The first edition of Apartamento was published in 2008, and 5,000 copies were printed – a number Sosa says was at the time “frightening.” While Sosa questioned what he had done, he recalls the delight in finding that all copies sold. Apartamento successfully produced an alternative perspective on how domestic interiors could be portrayed – a perspective that was refreshing, honest and instantly well received. Offering glimpses of how people organize their daily environments, the publication drew attention to personal identity and lifestyle as the true “curators” of space.

Sosa says Apartamento was “mature” by the fourth issue, selling 15,000 copies. The issue featured the Melbourne home of Misha Hollenbach and Shauna Toohey of fashion label P.A.M. (Perks and Mini); the intimate, East-village apartment of indie-actress Chloë Sevigny (including chintz-covered guest room an admirable boot collection) and the lavish interiors of Yves Saint Laurent. Sosa admits this issue is his favourite, yet in the same breath, shrugs and says, “but then, we wanted to do something different.”

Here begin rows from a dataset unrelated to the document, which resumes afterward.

Calculated properties

compound; space group; case; functional; remark; result
MoAl5; R-3c; at stoichiometry; RPBE + transition-state theory with r²SCAN vibrations; "the same calculation in r2SCAN missed its lab check on diffusion in compounds; a lower path may exist"; "activation energy for net-transport (non-tracer) diffusion of Al in the basal plane at 300 °C 1.24 eV; log10[D_Al (cm² s⁻¹)] for net mass transport, not tracer diffusion, at 100 °C, ⊥ c -18.4; log10[D_Al (cm² s⁻¹)] for net mass transport, not tracer diffusion, at 300 °C, ⊥ c -12.6; log10[D_Al (cm² s⁻¹)] for net mass transport, not tracer diffusion, at 400 °C, ⊥ c -11.0"
AlPd; P2_13; at stoichiometry; RPBE + transition-state theory with r²SCAN vibrations; the same calculation in r2SCAN missed its lab check on diffusion in compounds; "diffusion activation energy Q of Al for net transport, not tracer diffusion, at 300 °C 2.50 eV; log10 of the mass-transport (non-tracer) diffusion coefficient of Al in cm²/s at 100 °C -34.6; log10 of the mass-transport (non-tracer) diffusion coefficient of Al in cm²/s at 300 °C -22.8; log10 of the mass-transport (non-tracer) diffusion coefficient of Al in cm²/s at 400 °C -19.6"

Computed values

Formula	Space group	Case	Theory	Atomic volume [Å³ per atom]	lab value
Dy3Fe4Ni9B2	P6/mmm	-	PBE	13.1	-
rutile GeO2	P4_2/mnm, no. 136	-	vdW-DF-cx	9.8	volume 9.26 Å³/atom (diffraction)
GeO6Si2	C2, no. 5	+0.8% (001) biaxial strain	PET-OMat-S (machine-learned potential)	13.8	-
Cr3MgNiO8	P2_1, no. 4	-	PBE+U	10.7	-
LaCuPb	P63/mmc	-	PBE	26.5	-
ordered AlTe0.25Se0.25S0.5	P3m1, no. 156	-	r2SCAN+D4	24.9	-
Br6CdCs2Pb	Pmm2, no. 25	-	SevenNet-l3i5 (machine-learned potential)	39.9	-
ZrTi3N4	R-3m	+0.8% biaxial strain in the (0001) plane	MACE-MPA-0 (machine-learned potential)	10.3	-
Calculated properties

| Crystal | Space group | System | Functional | Remark | E_form [eV per atom] |
|---|---|---|---|---|---|
| CoCeGeH | P4/nmm | - | r²SCAN | - | -0.62 |
| PtNiNb2 | Pmm2 | SL with (m, n) = (3, 3) | r²SCAN | - | -0.39 |
| CsRbCu2SSe | Cm | 2 + 2 superlattice | AM05 | doubtful: it includes the strain energy of another functional's geometry | -0.70 |
| GaNi4FeMnSi | P4mm | SL with (m, n) = (2, 2) | MACE-MPA-0 (machine-learned potential) | - | -0.31 |
| RuFeSi4 | Pmma | SL with (m, n) = (2, 2) | PBEsol | - | -0.48 |
| Sc2Fe2CoAl | C2/m | - | rMS-RPBEl | doubtful: it includes the strain energy of another functional's geometry | -0.33 |
| Ga2CuNi3TiHf | P3m1 | SL with (m, n) = (1, 1) | r²SCAN | - | -0.51 |
| In2ZnCu4Mn | P4/mmm | - | AM05 | doubtful: it includes the strain energy of another functional's geometry | 0.05 |
| Ni3Ba | R-3m | - | MS-PBEl | doubtful: it includes the strain energy of another functional's geometry | 0.06 |
| IrRuGaTi | F-43m | SL with (m, n) = (1, 1) | SevenNet-l3i5 (machine-learned potential) | - | -0.76 |
| La2AlFeO6 | R-3m | 2 + 2 superlattice | r²SCAN | doubtful: it includes the strain energy of another functional's geometry | -3.08 |
| BaCdBiH | P4/nmm | - | PBEsol | - | -0.53 |
| In2O | - | ultrathin sheet | rev-vdW-DF2 | - | -0.70 |
| Ir2SiGeP2 | Pm | 1 + 1 superlattice | PBEsol | - | -0.59 |
| HfTiV6 | P4mm | 1 + 1 superlattice | r2SCAN+D3(BJ) | - | 0.06 |
| Ni2ZrHfSi4 | P4mm | - | LDA | doubtful: it includes the strain energy of another functional's geometry | -0.73 |
| GaNiIrLi | F-43m | - | vdW-DF2 | doubtful: it includes the strain energy of another functional's geometry | -0.27 |
| Fe2CoNi2Ir7 | Cmm2 | 2 + 2 superlattice | r²SCAN | doubtful | 0.00 |
| Ga2Co3Fe | Cmmm | - | SCAN+rVV10 | doubtful: it includes the strain energy of another functional's geometry | -0.26 |
| CoFe3 | Pmmn | - | r²SCAN | doubtful: it relaxed to a cell whose proportions differ from the given one's by over 8% | 0.06 |
| InAlRh2 | Fm-3m | SL with (m, n) = (1, 1) | r2SCAN+rVV10 | - | -0.75 |
| Pb3Fe2Mn4Ge3 | Pmmm | SL with (m, n) = (1, 1) | PET-OMat-S (machine-learned potential) | - | 0.14 |
| Al2AuAgS4 | P3m1 | SL with (m, n) = (1, 1) | RPA@r2SCAN | - | -0.88 |
| Sn2Ca2AsP | P4mm | - | HSE06 | - | -0.79 |
| Al2IrCoBe8 | P-4m2 | SL with (m, n) = (1, 1) | PBEsol | - | -0.46 |
| SrAt2 | P-3m1 | - | PET-MAD-S 1.6+D3(BJ) (machine-learned potential) | - | -1.75 |
| PtPdFe3 | I4mm | - | r²SCAN | doubtful: it includes the strain energy of another functional's geometry | -0.13 |
| AuCuMg4Sr2 | C2/m | SL with (m, n) = (2, 2) | PET-MAD-S 1.6 (machine-learned potential) | - | -0.30 |
| chalcopyrite AgInS2 | I-42d | - | SCAN | doubtful: it includes the strain energy of another functional's geometry | -0.58 |
| Cu2SnIn | P-3m1 | SL with (m, n) = (4, 4) | r²SCAN | - | 0.00 |
| Y8ON | P-1 | SL with (m, n) = (2, 2) | PBEsol | - | -0.84 |
| Ni2BC | C2/m | SL with (m, n) = (2, 2) | PET-OMat-S (machine-learned potential) | - | 0.17 |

A “life travel” feature in issue five comprised breathtaking photographs of mountain ranges in Japan, marking the beginning of sporadic “supplements” in further issues. These features have extended to colouring and activity pages for kids, simple food features and fiction. A comic series illustrated by Andy Rementer and Margherita Urbani (New York) has become an ongoing inclusion. Humorously depicting the misfortune of an unlucky-in-love mouse, titles have included “She’s Taking Everything” and “A Fresh Start” – a highlight of the publication for many.

By issue ten, 36,000 copies of Apartamento went to press, distributed in forty-five countries. The magazine is currently in its thirteenth issue, and Sosa asserts, “We want people to collect it,” maintaining the importance of producing a physical “thing.” Thoughtful consideration of the magazine’s decorative spine, the weight of the paper and the subtly hatched texture of the cover indicate this magazine is a collector’s item indeed. Apartamento itself, therefore, is intended to have a presence in the home of each reader, contributing to the real life of their own personal spaces.

Speculating on the future of Apartamento, Sosa admits, “I guess it’s hard for me to tell since I hope Apartamento will still be the reflection of our curiosities and obsessions and these will surely change a lot within the years.” Keeping readers on their toes, one can only anticipate what is to come in subsequent issues.

Encapsulating his ethos for Apartamento and addressing the notions of the Situation event more broadly, Sosa candidly concluded:

For too many people, being happy at home is pretty much an abstract idea, something they can’t know or imagine, until it appears on some tastemaker’s must-have list, or in a magazine, or reposted on Tumblr. A ‘home sweet home’ is not curated or produced by acquiring a perfect arrangement of chairs, lamps and friends. A real living space is made from living, not decorating. A bored materialist can’t understand that a house has to become a home. It happens not through perfection but by participation.